- [How to complete this task] According to the patch email below, what is the name of the new tunable that allows idling on the group instead of a cfq queue?

- [Given text]
Vivek Goyal <vgoyal@redhat.com> writes:

> o Implement a new tunable group_idle, which allows idling on the group
>   instead of a cfq queue. Hence one can set slice_idle = 0 and not idle
>   on the individual queues but idle on the group. This way on fast storage
>   we can get fairness between groups at the same time overall throughput
>   improves.
>
> Signed-off-by: Vivek Goyal <vgoyal@redhat.com>
Reviewed-by: Jeff Moyer <jmoyer@redhat.com>

> ---
>  block/cfq-iosched.c |   65 +++++++++++++++++++++++++++++++++++++++++++-------
>  1 files changed, 56 insertions(+), 9 deletions(-)

- [Data segment]
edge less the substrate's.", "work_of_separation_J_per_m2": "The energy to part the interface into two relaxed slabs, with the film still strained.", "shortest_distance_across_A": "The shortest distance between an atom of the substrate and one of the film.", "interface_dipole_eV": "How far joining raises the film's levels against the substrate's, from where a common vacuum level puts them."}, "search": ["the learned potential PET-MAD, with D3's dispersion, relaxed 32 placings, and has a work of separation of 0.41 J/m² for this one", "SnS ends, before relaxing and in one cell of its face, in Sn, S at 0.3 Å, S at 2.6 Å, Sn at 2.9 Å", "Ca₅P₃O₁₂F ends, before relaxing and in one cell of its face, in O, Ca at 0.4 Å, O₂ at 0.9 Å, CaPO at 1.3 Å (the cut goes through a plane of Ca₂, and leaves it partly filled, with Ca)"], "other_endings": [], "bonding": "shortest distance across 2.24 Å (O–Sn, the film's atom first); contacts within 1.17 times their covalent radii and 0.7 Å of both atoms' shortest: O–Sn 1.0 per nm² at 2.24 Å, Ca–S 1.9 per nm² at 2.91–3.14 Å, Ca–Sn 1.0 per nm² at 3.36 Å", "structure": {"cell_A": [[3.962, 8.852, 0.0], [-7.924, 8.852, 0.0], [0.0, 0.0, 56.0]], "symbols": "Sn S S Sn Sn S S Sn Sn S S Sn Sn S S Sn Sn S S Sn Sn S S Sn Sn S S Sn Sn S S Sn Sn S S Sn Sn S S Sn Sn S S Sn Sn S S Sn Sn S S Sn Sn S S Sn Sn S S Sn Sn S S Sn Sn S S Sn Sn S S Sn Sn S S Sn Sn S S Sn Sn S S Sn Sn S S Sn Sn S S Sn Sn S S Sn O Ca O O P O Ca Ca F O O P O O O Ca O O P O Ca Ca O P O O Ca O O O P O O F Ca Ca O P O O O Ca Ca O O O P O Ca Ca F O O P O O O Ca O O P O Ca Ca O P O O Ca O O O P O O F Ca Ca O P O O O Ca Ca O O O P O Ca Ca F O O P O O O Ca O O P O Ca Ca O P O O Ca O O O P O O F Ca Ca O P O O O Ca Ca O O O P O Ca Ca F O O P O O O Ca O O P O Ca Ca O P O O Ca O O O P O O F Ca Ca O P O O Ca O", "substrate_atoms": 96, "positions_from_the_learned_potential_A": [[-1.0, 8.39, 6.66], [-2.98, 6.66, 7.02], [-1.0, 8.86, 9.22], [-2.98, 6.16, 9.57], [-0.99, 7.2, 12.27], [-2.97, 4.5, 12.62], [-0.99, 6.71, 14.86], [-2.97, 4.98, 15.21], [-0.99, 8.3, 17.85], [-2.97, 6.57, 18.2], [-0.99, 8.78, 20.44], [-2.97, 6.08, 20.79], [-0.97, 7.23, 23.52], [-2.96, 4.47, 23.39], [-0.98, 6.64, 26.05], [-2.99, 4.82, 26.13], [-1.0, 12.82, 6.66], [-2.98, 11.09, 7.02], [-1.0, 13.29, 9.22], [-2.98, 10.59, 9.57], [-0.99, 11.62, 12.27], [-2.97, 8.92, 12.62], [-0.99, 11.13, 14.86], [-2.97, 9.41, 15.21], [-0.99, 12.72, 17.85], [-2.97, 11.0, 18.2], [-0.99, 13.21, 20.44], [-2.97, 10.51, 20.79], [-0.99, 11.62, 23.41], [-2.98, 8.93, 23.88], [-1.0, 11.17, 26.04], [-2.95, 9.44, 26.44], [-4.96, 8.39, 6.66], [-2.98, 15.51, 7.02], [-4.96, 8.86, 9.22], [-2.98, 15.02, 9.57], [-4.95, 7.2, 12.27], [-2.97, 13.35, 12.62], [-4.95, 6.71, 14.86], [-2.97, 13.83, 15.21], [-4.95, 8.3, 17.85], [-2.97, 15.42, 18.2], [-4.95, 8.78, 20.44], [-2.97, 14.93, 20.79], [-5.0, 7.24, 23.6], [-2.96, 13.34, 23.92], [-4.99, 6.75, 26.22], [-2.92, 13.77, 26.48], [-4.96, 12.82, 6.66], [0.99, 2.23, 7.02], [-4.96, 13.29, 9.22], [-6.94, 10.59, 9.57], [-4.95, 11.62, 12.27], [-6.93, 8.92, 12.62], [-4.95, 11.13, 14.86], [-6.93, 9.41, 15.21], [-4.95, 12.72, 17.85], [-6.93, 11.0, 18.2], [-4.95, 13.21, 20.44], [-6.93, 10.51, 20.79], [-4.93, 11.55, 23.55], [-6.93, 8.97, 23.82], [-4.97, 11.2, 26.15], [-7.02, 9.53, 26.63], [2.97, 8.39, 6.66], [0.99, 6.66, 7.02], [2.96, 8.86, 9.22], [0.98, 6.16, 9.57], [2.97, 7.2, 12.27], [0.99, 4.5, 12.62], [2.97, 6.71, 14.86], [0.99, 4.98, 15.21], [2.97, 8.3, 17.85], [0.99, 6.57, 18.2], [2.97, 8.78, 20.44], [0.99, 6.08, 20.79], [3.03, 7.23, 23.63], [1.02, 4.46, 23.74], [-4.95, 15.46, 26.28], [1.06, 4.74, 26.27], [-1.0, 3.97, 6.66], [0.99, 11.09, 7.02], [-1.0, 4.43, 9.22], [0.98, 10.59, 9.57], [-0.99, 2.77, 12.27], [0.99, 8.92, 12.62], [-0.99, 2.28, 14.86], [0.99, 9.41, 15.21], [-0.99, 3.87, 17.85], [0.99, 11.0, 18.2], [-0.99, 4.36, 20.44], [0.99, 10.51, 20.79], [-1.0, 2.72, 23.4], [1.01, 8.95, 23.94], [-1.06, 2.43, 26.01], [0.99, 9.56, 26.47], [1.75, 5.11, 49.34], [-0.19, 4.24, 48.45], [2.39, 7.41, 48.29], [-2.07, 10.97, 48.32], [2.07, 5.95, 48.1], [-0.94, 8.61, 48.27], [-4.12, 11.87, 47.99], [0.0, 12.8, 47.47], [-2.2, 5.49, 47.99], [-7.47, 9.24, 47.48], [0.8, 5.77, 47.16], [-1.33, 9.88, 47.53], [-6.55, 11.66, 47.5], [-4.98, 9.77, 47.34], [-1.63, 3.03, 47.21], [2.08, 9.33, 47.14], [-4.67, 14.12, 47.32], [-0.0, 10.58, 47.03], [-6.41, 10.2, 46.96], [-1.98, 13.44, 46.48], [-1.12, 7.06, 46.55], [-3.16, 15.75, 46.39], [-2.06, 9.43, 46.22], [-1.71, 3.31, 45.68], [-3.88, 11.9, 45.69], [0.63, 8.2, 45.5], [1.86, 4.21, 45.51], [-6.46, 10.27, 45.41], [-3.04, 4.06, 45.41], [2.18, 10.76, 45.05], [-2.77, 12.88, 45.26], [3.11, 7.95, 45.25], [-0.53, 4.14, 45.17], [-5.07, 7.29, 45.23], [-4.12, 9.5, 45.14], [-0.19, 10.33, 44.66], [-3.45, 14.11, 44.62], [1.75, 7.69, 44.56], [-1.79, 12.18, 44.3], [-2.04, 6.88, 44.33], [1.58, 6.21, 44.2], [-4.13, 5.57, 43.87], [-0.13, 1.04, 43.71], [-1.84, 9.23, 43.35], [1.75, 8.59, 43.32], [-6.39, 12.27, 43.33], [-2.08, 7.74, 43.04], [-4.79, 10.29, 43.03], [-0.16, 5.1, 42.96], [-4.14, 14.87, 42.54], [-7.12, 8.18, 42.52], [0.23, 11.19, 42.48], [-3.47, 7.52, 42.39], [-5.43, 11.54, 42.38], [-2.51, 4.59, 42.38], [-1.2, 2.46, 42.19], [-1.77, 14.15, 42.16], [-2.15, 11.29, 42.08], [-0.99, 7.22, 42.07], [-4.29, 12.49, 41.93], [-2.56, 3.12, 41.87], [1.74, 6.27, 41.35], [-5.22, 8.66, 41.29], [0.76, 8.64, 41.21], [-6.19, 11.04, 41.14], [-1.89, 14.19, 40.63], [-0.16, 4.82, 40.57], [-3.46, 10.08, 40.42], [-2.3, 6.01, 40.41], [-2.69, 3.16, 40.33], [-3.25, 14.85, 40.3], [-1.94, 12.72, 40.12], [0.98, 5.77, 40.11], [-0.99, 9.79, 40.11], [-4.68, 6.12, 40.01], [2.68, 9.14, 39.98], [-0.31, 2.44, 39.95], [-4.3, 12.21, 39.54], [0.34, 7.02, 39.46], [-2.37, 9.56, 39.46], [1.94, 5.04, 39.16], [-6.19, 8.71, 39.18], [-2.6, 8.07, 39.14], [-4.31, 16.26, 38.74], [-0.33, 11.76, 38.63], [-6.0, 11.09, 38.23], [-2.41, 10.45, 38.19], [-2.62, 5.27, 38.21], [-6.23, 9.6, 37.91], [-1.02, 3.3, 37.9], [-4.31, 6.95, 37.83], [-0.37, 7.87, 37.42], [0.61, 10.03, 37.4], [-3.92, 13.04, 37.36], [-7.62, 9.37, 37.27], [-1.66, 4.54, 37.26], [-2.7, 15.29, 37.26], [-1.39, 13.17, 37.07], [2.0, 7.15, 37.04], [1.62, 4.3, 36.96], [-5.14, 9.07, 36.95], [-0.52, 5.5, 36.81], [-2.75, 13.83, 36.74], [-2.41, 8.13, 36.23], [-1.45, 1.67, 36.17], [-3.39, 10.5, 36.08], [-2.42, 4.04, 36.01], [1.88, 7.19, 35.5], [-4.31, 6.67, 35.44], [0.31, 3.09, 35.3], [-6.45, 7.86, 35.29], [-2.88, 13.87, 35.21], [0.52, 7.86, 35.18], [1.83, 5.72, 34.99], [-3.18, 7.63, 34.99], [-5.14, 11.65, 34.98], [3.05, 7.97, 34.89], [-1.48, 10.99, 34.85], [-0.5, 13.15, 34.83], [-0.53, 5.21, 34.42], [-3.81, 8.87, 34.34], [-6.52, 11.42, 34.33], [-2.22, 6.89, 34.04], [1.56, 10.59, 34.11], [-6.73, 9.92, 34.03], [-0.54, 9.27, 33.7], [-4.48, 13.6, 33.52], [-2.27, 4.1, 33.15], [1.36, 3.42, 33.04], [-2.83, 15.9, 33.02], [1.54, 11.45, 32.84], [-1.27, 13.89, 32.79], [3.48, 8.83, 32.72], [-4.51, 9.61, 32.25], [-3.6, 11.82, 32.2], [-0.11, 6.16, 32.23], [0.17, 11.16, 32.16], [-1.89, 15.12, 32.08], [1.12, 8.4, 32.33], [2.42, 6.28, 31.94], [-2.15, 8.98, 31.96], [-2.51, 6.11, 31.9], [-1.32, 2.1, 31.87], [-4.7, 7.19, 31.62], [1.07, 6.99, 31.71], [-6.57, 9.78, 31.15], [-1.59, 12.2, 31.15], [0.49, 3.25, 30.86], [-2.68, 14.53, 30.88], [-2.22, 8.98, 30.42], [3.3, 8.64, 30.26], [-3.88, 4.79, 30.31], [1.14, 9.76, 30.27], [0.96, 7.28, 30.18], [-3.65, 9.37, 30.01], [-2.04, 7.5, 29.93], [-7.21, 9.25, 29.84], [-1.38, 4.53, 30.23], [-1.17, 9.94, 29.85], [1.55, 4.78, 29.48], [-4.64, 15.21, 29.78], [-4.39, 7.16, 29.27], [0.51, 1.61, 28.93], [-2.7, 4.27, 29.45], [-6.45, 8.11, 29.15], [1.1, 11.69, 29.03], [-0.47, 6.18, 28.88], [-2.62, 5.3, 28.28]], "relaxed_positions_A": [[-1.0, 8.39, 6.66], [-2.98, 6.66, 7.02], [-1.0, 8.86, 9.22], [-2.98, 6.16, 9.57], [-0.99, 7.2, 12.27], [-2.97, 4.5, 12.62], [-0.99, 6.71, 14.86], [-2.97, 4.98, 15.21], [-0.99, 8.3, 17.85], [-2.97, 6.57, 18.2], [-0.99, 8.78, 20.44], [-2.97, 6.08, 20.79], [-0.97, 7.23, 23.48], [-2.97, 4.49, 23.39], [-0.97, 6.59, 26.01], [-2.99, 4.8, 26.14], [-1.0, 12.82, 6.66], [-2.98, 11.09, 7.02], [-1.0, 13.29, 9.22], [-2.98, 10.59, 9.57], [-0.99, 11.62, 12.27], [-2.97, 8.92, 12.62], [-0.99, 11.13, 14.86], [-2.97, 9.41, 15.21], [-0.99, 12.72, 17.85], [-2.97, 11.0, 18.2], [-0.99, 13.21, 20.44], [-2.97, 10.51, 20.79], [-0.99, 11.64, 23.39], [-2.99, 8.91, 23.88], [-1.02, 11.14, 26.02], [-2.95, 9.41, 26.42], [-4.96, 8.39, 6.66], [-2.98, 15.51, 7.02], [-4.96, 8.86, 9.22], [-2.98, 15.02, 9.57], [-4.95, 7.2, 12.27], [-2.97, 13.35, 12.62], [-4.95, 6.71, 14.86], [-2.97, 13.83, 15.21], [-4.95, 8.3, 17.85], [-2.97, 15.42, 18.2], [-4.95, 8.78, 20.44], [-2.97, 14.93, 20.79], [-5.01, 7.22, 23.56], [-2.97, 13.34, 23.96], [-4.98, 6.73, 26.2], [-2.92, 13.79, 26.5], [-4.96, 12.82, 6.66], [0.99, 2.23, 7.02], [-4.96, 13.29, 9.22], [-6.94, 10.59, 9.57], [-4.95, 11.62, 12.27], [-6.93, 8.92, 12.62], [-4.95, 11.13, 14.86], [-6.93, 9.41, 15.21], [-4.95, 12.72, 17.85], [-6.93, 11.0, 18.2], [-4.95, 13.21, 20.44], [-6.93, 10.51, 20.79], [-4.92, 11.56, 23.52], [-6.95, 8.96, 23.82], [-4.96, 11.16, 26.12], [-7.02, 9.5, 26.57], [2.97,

- [Solution to this problem] group_idle